(Asahi: July 23, 2015 – p. 11)
Wu Shicun, president of the National Institute for South China Sea Studies, a think tank affiliated with the Chinese government, responded to an interview with reporters from the Asahi Shimbun and other media outlets on July 21 in Washington where he was visiting. Wu spoke about the Chinese side’s territorial claim in the South China Sea. The following is main excerpts from the interview:
Question: Will China restart its landfill work in the South China Sea in the future?
Wu: No. The government has completed landfill work in seven sites. It will build facilities for maritime rescue and for other purposes in the future. It will take two to three years to complete the construction of a runway.
Q: The U.S. military seems to be prepared to enter an area within 12 nautical miles off reefs that China has built.

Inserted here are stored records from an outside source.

Relaxed structures from a DFT study of an adlayer of C6H6 on Si-terminated C54-TiSi2(111)

They can include metastable forms and reference structures, such as a clean host or a free molecule. Learned potentials proposed many of the starting structures, and made any amorphous part.

A slab (C42H42Si64Ti32), relaxed in rev-vdW-DF2 with the first 40 atoms held:
180
Lattice="13.9682 0 0 -5.9337 13.0041 0 0 0 25" pbc="T T F"
Si 10.981 0.555 6
Si 1.509 2.181 6
Si 6.006 3.806 6
Si 10.502 5.432 6
Si 1.03 7.057 6
Si 5.526 8.683 6
Si -3.946 10.308 6
Si 0.551 11.934 6
Si 8.08 1.548 6.934
Si -1.392 3.174 6.934
Si 3.104 4.799 6.934
Si 7.601 6.425 6.934
Si -1.871 8.05 6.934
Si 2.625 9.676 6.934
Si 7.122 11.301 6.934
Si -2.35 12.927 6.934
Ti 13.449 0.798 7.256
Ti 3.977 2.423 7.256
Ti 8.473 4.049 7.256
Ti -0.999 5.674 7.256
Ti 3.498 7.3 7.256
Ti 7.994 8.925 7.256
Ti -1.478 10.551 7.256
Ti 3.019 12.176 7.256
Ti 6.051 0.165 8.19
Ti 10.548 1.791 8.19
Ti 1.076 3.416 8.19
Ti 5.572 5.042 8.19
Ti 10.068 6.667 8.19
Ti 0.597 8.293 8.19
Ti 5.093 9.918 8.19
Ti -4.379 11.544 8.19
Si 1.948 1.04 8.512
Si 6.445 2.666 8.512
Si 10.941 4.291 8.512
Si 1.469 5.917 8.512
Si 5.965 7.542 8.512
Si -3.506 9.168 8.512
Si 0.99 10.793 8.512
Si 5.486 12.419 8.512
Si 8.482 0.466 9.442
Si 12.993 2.085 9.443
Si 3.018 8.594 9.444
Si -1.966 11.851 9.44
Si 3.503 3.694 9.468
Si 8.008 5.321 9.48
Si -1.484 6.971 9.458
Si 7.544 10.213 9.451
Si 4.344 1.292 9.725
Si 8.839 2.912 9.714
Si -0.661 4.549 9.726
Si 3.843 6.167 9.745
Si -1.137 9.417 9.715
Si 3.346 11.066 9.742
Si 7.878 12.664 9.734
Si 8.335 7.78 9.756
Si 1.408 2.226 10.494
Si 5.904 3.878 10.478
Si 10.432 5.507 10.533
Si 0.949 7.124 10.511
Si 5.466 8.778 10.536
Si -4.027 10.378 10.518
Si 0.476 12.082 10.531
Si 10.932 0.665 10.583
Ti 6.81 1.558 11.132
Ti 11.31 3.152 11.074
Ti 1.773 4.729 11.134
Ti 6.278 6.355 11.15
Ti 1.284 9.618 11.096
Ti 5.882 11.257 11.121
Ti -3.18 7.987 11.165
Ti -3.647 12.876 11.198
Ti 13.37 0.97 11.844
Ti -1.562 10.685 11.846
Ti 3.911 2.538 11.866
Ti 8.43 4.125 11.873
Ti -1.051 5.852 11.862
Ti 3.445 7.472 11.868
Ti 7.969 9.098 11.893
Ti 2.985 12.252 12.047
Si 9.325 1.776 12.215
Si 4.767 0.214 12.26
Si 3.733 9.945 12.327
Si -0.465 3.475 12.555
Si 3.955 5.047 12.657
Si 8.593 6.663 12.661
Si -0.922 8.315 12.67
Si 8.081 11.627 12.702
Si 1.586 2.215 12.823
Si 6.06 3.886 12.799
Si 0.557 11.583 12.821
Si 11.156 0.132 12.933
Si 10.574 5.165 12.902
Si 1.115 6.866 12.859
Si 5.66 8.348 12.888
Si -3.857 10.24 12.893
H -1.433 10.823 13.752
H 3.38 7.665 13.864
H 2.331 12.975 13.899
H 13.288 1.121 13.972
H 7.659 9.309 14.08
C 2.988 10.89 14.106
C 2.54 6.954 14.209
H -2.661 8.081 14.233
C -2.334 10.24 14.191
C 1.883 11.948 14.156
C 12.504 0.361 14.317
C -1.107 3.947 14.347
H -1.445 6.075 14.294
C 6.976 8.431 14.322
H 2.485 9.912 14.291
C -2.073 5.148 14.383
C 3.256 5.599 14.42
C -1.828 8.796 14.409
C 7.95 7.239 14.455
C 7.38 12.059 14.507
H 12.245 3.041 14.556
H 2.511 4.796 14.615
H 6.708 11.191 14.677
H 7.4 6.342 14.821
H 6.965 1.897 14.997
H 5.011 10.872 15.057
C 3.97 11.155 15.195
H -2.945 12.081 15.268
H 0.885 3.651 15.354
H 8.655 3.653 15.441
H 9.999 7.284 15.396
C -2.516 11.085 15.407
C -0.121 4.069 15.47
C 2.123 7.633 15.488
C 8.977 7.648 15.478
H 1.278 8.326 15.491
C 1.331 12.136 15.543
C 11.989 0.945 15.608
H 11.039 1.488 15.627
H 5.034 4.949 15.612
C 4.208 5.666 15.571
C 6.408 8.789 15.68
C 8.275 12.147 15.693
H 0.289 12.441 15.668
C 11.265 5.184 15.761
C -1.264 8.531 15.752
H 5.346 9.003 15.805
H -4.884 11.419 15.784
C 6.862 2.535 15.877
H 10.206 5.406 15.889
H -0.811 7.55 15.928
C 7.813 3.527 16.128
C 3.554 11.648 16.386
H 5.026 1.603 16.53
C 8.642 8.422 16.537
C 4.012 6.537 16.585
C 2.861 7.428 16.6
C -2.035 10.692 16.607
C 2.16 11.979 16.598
C 13.957 0.005 16.706
C 12.741 0.805 16.719
C 5.776 2.371 16.738
C -0.522 4.577 16.658
C 7.257 8.812 16.729
C -1.918 4.94 16.833
C -1.359 9.416 16.772
C 7.677 4.357 17.243
H 4.271 11.788 17.198
H 9.397 8.692 17.28
H 8.411 5.143 17.436
H 4.702 6.548 17.432
H 0.165 4.626 17.506
H 2.6 7.944 17.528
H -2.136 11.352 17.472
H 0.639 0.018 17.585
H 1.79 12.141 17.613
H 12.416 1.255 17.661
H 6.903 9.088 17.726
H 11.631 4.984 17.842
H -0.948 9.162 17.752
C 5.642 3.198 17.855
C 6.592 4.19 18.107
H 4.787 3.079 18.523
H 6.484 4.841 18.977

A slab (C42H42Si64Ti32), relaxed in rev-vdW-DF2 with the first 40 atoms held:
180
Lattice="13.9682 0 0 -5.9337 13.0041 0 0 0 25" pbc="T T F"
Si 10.981 0.555 6
Si 1.509 2.181 6
Si 6.006 3.806 6
Si 10.502 5.432 6
Si 1.03 7.057 6
Si 5.526 8.683 6
Si -3.946 10.308 6
Si 0.551 11.934 6
Si 8.08 1.548 6.934
Si -1.392 3.174 6.934
Si 3.104 4.799 6.934
Si 7.601 6.425 6.934
Si -1.871 8.05 6.934
Si 2.625 9.676 6.934
Si 7.122 11.301 6.934
Si -2.35 12.927 6.934
Ti 13.449 0.798 7.256
Ti 3.977 2.423 7.256
Ti 8.473 4.049 7.256
Ti -0.999 5.674 7.256
Ti 3.498 7.3 7.256
Ti 7.994 8.925 7.256
Ti -1.478 10.551 7.256
Ti 3.019 12.176 7.256
Ti 6.051 0.165 8.19
Ti 10.548 1.791 8.19
Ti 1.076 3.416 8.19
Ti 5.572 5.042 8.19
Ti 10.068 6.667 8.19
Ti 0.597 8.293 8.19
Ti 5.093 9.918 8.19
Ti -4.379 11.544 8.19
Si 1.948 1.04 8.512
Si 6.445 2.666 8.512
Si 10.941 4.291 8.512
Si 1.469 5.917 8.512
Si 5.965 7.542 8.512
Si -3.506 9.168 8.512
Si 0.99 10.793 8.512
Si 5.486 12.419 8.512
Si 8.482 0.466 9.442
Si 12.993 2.084 9.443
Si 3.018 8.594 9.444
Si -1.966 11.851 9.44
Si 3.503 3.694 9.468
Si 8.008 5.32 9.48
Si -1.483 6.971 9.458
Si 7.544 10.213 9.451
Si 4.344 1.292 9.725
Si 8.839 2.911 9.714
Si -0.661 4.549 9.726
Si 3.843 6.167 9.745
Si -1.137 9.417 9.715
Si 3.346 11.066 9.742
Si 7.878 12.664 9.733
Si 8.335 7.78 9.756
Si 1.408 2.226 10.494
Si 5.905 3.878 10.478
Si 10.433 5.507 10.534
Si 0.949 7.124 10.511
Si 5.466 8.778 10.535
Si -4.026 10.378 10.518
Si 0.476 12.082 10.531
Si 10.932 0.665 10.582
Ti 6.81 1.557 11.132
Ti 11.31 3.151 11.075
Ti 1.773 4.729 11.135
Ti 6.278 6.355 11.149
Ti 1.284 9.617 11.097
Ti 5.883 11.256 11.121
Ti -3.18 7.987 11.164
Ti -3.647 12.876 11.198
Ti 13.37 0.969 11.844
Ti -1.562 10.685 11.845
Ti 3.911 2.538 11.866
Ti 8.43 4.124 11.873
Ti -1.051 5.852 11.862
Ti 3.445 7.471 11.868
Ti 7.97 9.097 11.892
Ti 2.985 12.252 12.047
Si 9.325 1.776 12.215
Si 4.767 0.214 12.261
Si 3.734 9.945 12.327
Si -0.465 3.474 12.557
Si 3.954 5.046 12.657
Si 8.594 6.662 12.658
Si -0.923 8.315 12.67
Si 8.083 11.626 12.7
Si 1.586 2.215 12.823
Si 6.06 3.886 12.799
Si 0.557 11.582 12.821
Si 11.157 0.133 12.933
Si 10.576 5.16 12.903
Si 1.116 6.868 12.859
Si 5.66 8.35 12.887
Si -3.856 10.235 12.893
H -1.434 10.822 13.752
H 3.384 7.661 13.864
H 2.332 12.974 13.898
H 13.292 1.118 13.973
H 7.658 9.308 14.083
C 2.989 10.889 14.107
C 2.542 6.953 14.209
H -2.658 8.078 14.238
C -2.335 10.238 14.191
C 1.883 11.947 14.155
C 12.506 0.358 14.316
H -1.44 6.07 14.29
C 6.976 8.43 14.323
H 2.487 9.911 14.29
C -1.104 3.943 14.351
C -2.07 5.144 14.384
C 3.251 5.594 14.42
C -1.826 8.795 14.41
C 7.95 7.237 14.452
C 7.379 12.054 14.504
H 12.249 3.037 14.562
H 2.503 4.794 14.608
H 6.703 11.188 14.665
H 7.398 6.34 14.816
H 6.956 1.891 15.015
H 5.011 10.868 15.061
C 3.97 11.153 15.196
H -2.954 12.077 15.268
H 0.887 3.648 15.357
H 8.619 3.68 15.421
H 10 7.283 15.392
C -2.518 11.083 15.407
C -0.117 4.069 15.472
C 2.128 7.634 15.488
C 8.976 7.644 15.476
H 1.288 8.333 15.489
C 1.331 12.137 15.542
C 11.992 0.941 15.609
H 11.045 1.49 15.627
H 5.016 4.927 15.62
C 4.198 5.652 15.575
C 6.407 8.782 15.681
C 8.269 12.132 15.694
H 0.29 12.443 15.666
C 11.27 5.187 15.762
C -1.256 8.533 15.751
H 5.345 8.996 15.806
H -4.894 11.4 15.785
C 6.855 2.533 15.893
H 10.211 5.408 15.891
H -0.799 7.554 15.926
C 7.79 3.544 16.122
C 3.554 11.649 16.386
C 8.64 8.412 16.538
H 5.048 1.569 16.582
C 4.006 6.525 16.589
C 2.863 7.425 16.601
C -2.031 10.693 16.606
C 2.16 11.982 16.597
C 12.74 0.793 16.721
C -0.516 4.584 16.658
C 7.255 8.801 16.731
C 8.017 12.99 16.71
C 5.786 2.353 16.772
C -1.911 4.949 16.834
C -1.35 9.42 16.77
C 7.656 4.38 17.232
H 4.271 11.79 17.198
H 9.395 8.682 17.282
H 8.377 5.182 17.408
H 4.692 6.529 17.439
H 0.173 4.638 17.504
H 2.603 7.943 17.528
H -2.133 11.354 17.471
H 1.791 12.149 17.611
H -5.305 12.996 17.592
H 12.414 1.242 17.664
H 6.901 9.074 17.729
H -0.934 9.169 17.748
H 11.639 4.997 17.843
C 5.653 3.187 17.885
C 6.588 4.199 18.114
H 4.812 3.056 18.568
H 6.481 4.855 18.98

A slab (C42H42Si64Ti32), relaxed in rev-vdW-DF2 with the first 40 atoms held:
180
Lattice="13.9682 0 0 -5.9337 13.0041 0 0 0 25" pbc="T T F"
Si 10.981 0.555 6
Si 1.509 2.181 6
Si 6.006 3.806 6
Si 10.502 5.432 6
Si 1.03 7.057 6
Si 5.526 8.683 6
Si -3.946 10.308 6
Si 0.551 11.934 6
Si 8.08 1.548 6.934
Si -1.392 3.174 6.934
Si 3.104 4.799 6.934
Si 7.601 6.425 6.934
Si -1.871 8.05 6.934
Si 2.625 9.676 6.934
Si 7.122 11.301 6.934
Si -2.35 12.927 6.934
Ti 13.449 0.798 7.256
Ti 3.977 2.423 7.256
Ti 8.473 4.049 7.256
Ti -0.999 5.674 7.256
Ti 3.498 7.3 7.256
Ti 7.994 8.925 7.256
Ti -1.478 10.551 7.256
Ti 3.019 12.176 7.256
Ti 6.051 0.165 8.19
Ti 10.548 1.791 8.19
Ti 1.076 3.416 8.19
Ti 5.572 5.042 8.19
Ti 10.068 6.667 8.19
Ti 0.597 8.293 8.19
Ti 5.093 9.918 8.19
Ti -4.379 11.544 8.19
Si 1.948 1.04 8.512
Si 6.445 2.666 8.512
Si 10.941 4.291 8.512
Si 1.469 5.917 8.512
Si 5.965 7.542 8.512
Si -3.506 9.168 8.512
Si 0.99 10.793 8.512
Si 5.486 12.419 8.512
Si 8.492 0.467 9.441
Si 3.008 8.588 9.431
Si 7.543 10.203 9.427
Si -1.942 11.844 9.423
Si 12.998 2.082 9.457
Si 3.508 3.681 9.47
Si 8.002 5.319 9.476
Si -1.484 6.972 9.453
Si 4.356 1.289 9.711
Si 8.841 2.918 9.709
Si -0.651 4.549 9.731
Si 3.839 6.157 9.735
Si -1.142 9.425 9.724
Si 3.341 11.056 9.732
Si 7.842 12.671 9.713
Si 8.33 7.784 9.754
Si 1.415 2.218 10.495
Si 5.916 3.886 10.478
Si 10.428 5.523 10.519
Si 0.945 7.113 10.512
Si 5.444 8.757 10.506
Si -4.007 10.407 10.547
Si 10.957 0.682 10.624
Si 0.497 12.082 10.585
Ti 11.289 3.182 11.049
Ti 6.824 1.567 11.107
Ti 1.775 4.727 11.135
Ti 6.274 6.362 11.148
Ti -3.192 7.994 11.138
Ti 1.286 9.597 11.086
Ti 5.856 11.223 11.082
Ti -3.561 12.883 11.135
Ti 3.936 2.507 11.862
Ti 8.449 4.118 11.874
Ti -1.035 5.849 11.865
Ti 3.439 7.451 11.855
Ti 7.948 9.088 11.897
Ti -1.603 10.684 11.885
Ti 13.379 0.901 11.982
Ti 2.91 12.231 12.016
Si 9.338 1.747 12.208
Si 4.836 0.181 12.273
Si 3.693 9.935 12.307
Si 8.267 11.61 12.272
Si -0.456 3.465 12.56
Si 3.989 5.027 12.626
Si 8.593 6.667 12.633
Si -0.937 8.312 12.611
Si 1.613 2.256 12.813
Si 6.082 3.85 12.802
Si 5.616 8.425 12.848
Si 10.59 5.19 12.879
Si 1.146 6.897 12.876
Si -3.845 10.028 12.942
Si 0.557 11.396 12.885
Si 5.14 12.867 12.931
H 12.623 1.61 13.618
H 3.49 7.589 13.825
H 2.281 12.932 13.838
H -1.609 10.82 13.951
C 12.395 0.571 14.12
H -1.324 6.113 14.128
H 7.553 9.415 14.114
C 3.064 10.879 14.079
C 7.721 12.722 14.065
C 2.626 6.924 14.212
C 1.907 11.885 14.159
C -2.004 5.229 14.308
C 6.919 8.493 14.294
H 2.608 9.893 14.332
C -2.422 10.088 14.302
C -1.091 3.992 14.35
C 3.261 5.526 14.393
C 7.926 7.326 14.402
H -2.479 7.9 14.367
C -1.722 8.712 14.404
H 7.438 11.684 14.364
H 2.468 4.753 14.487
H 1.794 0.037 14.739
H 12.225 3.142 14.658
H 7.375 6.426 14.766
H 5.152 10.93 14.907
C 0.745 0.235 14.974
H 7.233 1.909 15.047
C 4.112 11.214 15.089
H 0.91 3.689 15.329
H 9.975 7.524 15.336
H 8.827 3.773 15.392
C -0.07 4.166 15.435
C 12.014 1.005 15.502
C 2.325 7.644 15.495
C 8.919 7.757 15.451
H 1.608 8.468 15.494
H 4.881 4.624 15.629
C 4.154 5.442 15.584
C -0.913 8.543 15.632
C -2.804 10.682 15.631
C 1.45 12.111 15.571
H 10.971 1.261 15.706
C 11.387 5.434 15.691
H -0.264 7.665 15.692
C 6.289 8.738 15.653
H -3.64 11.377 15.697
H 10.344 5.715 15.827
H 5.219 8.926 15.75
H 0.411 12.398 15.755
C 7.125 2.557 15.919
C 0.398 0.87 16.123
C 8.021 3.61 16.114
C 3.742 11.719 16.294
C 12.977 1.12 16.447
C -0.404 4.806 16.579
C 4.033 6.301 16.619
C 3.017 7.341 16.615
C 8.507 8.416 16.558
C 2.352 12.02 16.575
H 5.381 1.526 16.669
C 7.095 8.705 16.735
C -1.037 9.365 16.699
C -2.087 10.37 16.732
H 1.172 1.205 16.817
C 6.088 2.344 16.828
C -1.773 5.256 16.759
H 4.493 11.891 17.07
C 7.878 4.454 17.217
H 9.229 8.708 17.325
H 0.317 4.907 17.394
H 8.568 5.287 17.365
H 12.716 1.463 17.451
H 4.685 6.2 17.489
H 2.826 7.902 17.535
H -0.431 9.199 17.593
H 2.044 12.217 17.604
H 6.693 8.887 17.735
H -2.344 10.829 17.691
H -2.156 5.419 17.771
C 5.945 3.186 17.933
C 6.84 4.241 18.126
H 5.128 3.027 18.639
H 6.726 4.903 18.987

A slab (C48H48Si64Ti32), relaxed in rev-vdW-DF2 with the first 40 atoms held:
192
Lattice="13.9682 0 0 -5.9337 13.0041 0 0 0 25" pbc="T T F"
Si 10.981 0.555 6
Si 1.509 2.181 6
Si 6.006 3.806 6
Se 3.688 15.188 11.078
Se 7.487 15.21 11.099
Se -5.612 18.476 11.088
Se 5.594 18.472 11.105
Se -0.031 2.206 11.157
Se 3.789 2.196 11.153
Se -9.422 18.441 11.17
Se 9.398 18.491 11.165

A slab (Hf35Se72Ti, charge +1, net moment 1 μB), relaxed in HSE06:
108
Lattice="22.623 0 0 -11.3115 19.5921 0 0 0 19" pbc="T T F"
Se 5.681 1.119 7.761
Se 1.739 1.174 7.846
Se -7.542 17.271 7.84
Se 9.416 1.095 7.908
Se 20.608 1.176 7.923
Se -0.075 4.414 7.896
Se 3.76 4.402 7.871
Se 7.527 4.363 7.908
Se 11.295 4.358 7.945
Se 18.794 4.393 7.936
Se -1.907 7.642 7.923
Se 16.938 7.615 7.935
Se 1.88 7.656 7.904
Se 5.664 7.657 7.93
Se 15.07 10.826 7.933
Se -3.771 10.867 7.916
Se 0.018 10.904 7.913
Se 3.793 10.921 7.942
Se 13.185 14 7.917
Se -5.649 14.083 7.9
Se -1.856 14.153 7.895
Se 1.922 14.177 7.94
Se -3.734 17.416 7.857
Se 0.033 17.429 7.921
Se 13.191 1.097 7.955
Se 16.957 1.102 8.001
Se 15.056 4.361 7.962
Se 9.416 7.628 7.957
Se 13.176 7.613 7.967
Se 7.567 10.937 7.987
Se 11.299 10.882 8.002
Se 5.707 14.2 8.007
Se 3.826 17.435 7.98
Se 9.475 14.286 8.122
Se 7.679 17.412 8.113
Se 11.56 17.659 8.526
Hf 3.783 0.05 9.141
Hf 7.54 0.003 9.434
Hf 1.827 3.273 9.379
Hf 5.615 3.294 9.422
Hf -3.722 13.056 9.441
Hf -5.587 16.322 9.375
Hf 11.317 0.011 9.491
Hf 15.093 0.027 9.54
Ti 22.363 0.445 9.5
Hf 9.394 3.262 9.482
Hf 13.167 3.267 9.515
Hf 16.925 3.28 9.537
Hf -1.963 3.401 9.502
Hf 3.743 6.535 9.457
Hf 7.521 6.537 9.489
Hf 11.288 6.512 9.519
Hf 15.057 6.52 9.53
Hf -3.791 6.568 9.498
Hf 0.01 6.573 9.466
Hf -5.629 9.75 9.496
Hf -1.862 9.812 9.465
Hf 1.9 9.823 9.482
Hf 5.644 9.798 9.507
Hf 9.413 9.777 9.542
Hf -7.449 12.903 9.495
Hf 0.03 13.072 9.473
Hf 3.791 13.089 9.515
Hf -9.209 15.955 9.499
Hf -1.86 16.329 9.452
Hf 1.892 16.348 9.507
Hf 18.874 0.056 9.623
Hf 13.177 9.753 9.55
Hf 11.283 13.001 9.621
Hf 7.54 13.064 9.563
Hf 5.655 16.377 9.577
Hf 9.379 16.341 9.861
Se -9.763 18.408 10.475
Se 3.709 2.057 10.888
Se -5.796 18.528 10.877
Se 7.475 2.158 10.991
Se 5.614 5.406 11.018
Se 1.881 5.458 11.001
Se 0.007 8.736 11.035
Se 3.767 8.718 11.043
Se -1.868 11.989 11.026
Se -3.759 15.246 10.991
Se -0.001 15.251 11.037
Se -1.943 18.506 11.009
Se 11.27 2.176 11.054
Se 15.051 2.2 11.095
Se -0.01 2.334 11.078
Se 18.837 2.274 11.107
Se 9.387 5.426 11.055
Se 13.17 5.439 11.082
Se -1.891 5.514 11.065
Se 16.958 5.476 11.075
Se -3.752 8.732 11.06
Se 7.515 8.687 11.074
Se 11.297 8.685 11.097
Se 15.098 8.702 11.076
Se 9.41 11.941 11.139
Se 13.255 11.934 11.092
Se -5.598 11.955 11.058
Se 1.89 11.991 11.051
Se 5.656 11.986 11.089
Se -7.401 15.172 11.078
Se 3.77 15.256 11.089
Se 1.849 18.515 11.067
Se 5.619 18.537 11.129
Se 7.503 15.232 11.239
Se 11.441 15.167 11.158
Se 9.425 18.673 11.157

Wu: That’s a dangerous act that naturally should be prevented. A precedent must not be set.
Q: Islands on reclaimed land do not constitute the basis for territorial claims. How will China explain its claims based on international law?
Wu: China claims sovereignty over the entire group of islands. This basis of this claim is the “nine-dash line,” (which includes most of the South China Sea). China took over the control of the Spratly Islands in 1946. Once China declares the base line of territorial waters, it will become China’s territory.
Q: Shouldn’t land be the standard for the baseline?
Wu: That’s a technical issue. Experts should decide whether the baseline should be an island or a group of islands. I can’t answer the question at present.
Q: Does China plan to set an air defense identification zone over the South China Sea?
Wu: China does not need to do so for a while, unless Japan and the United States frequently conduct reconnaissance over the South China Sea. If Japan intrudes into the South China Sea by lifting the ban on the exercise of the right to collective self-defense, that will be a fresh threat to China.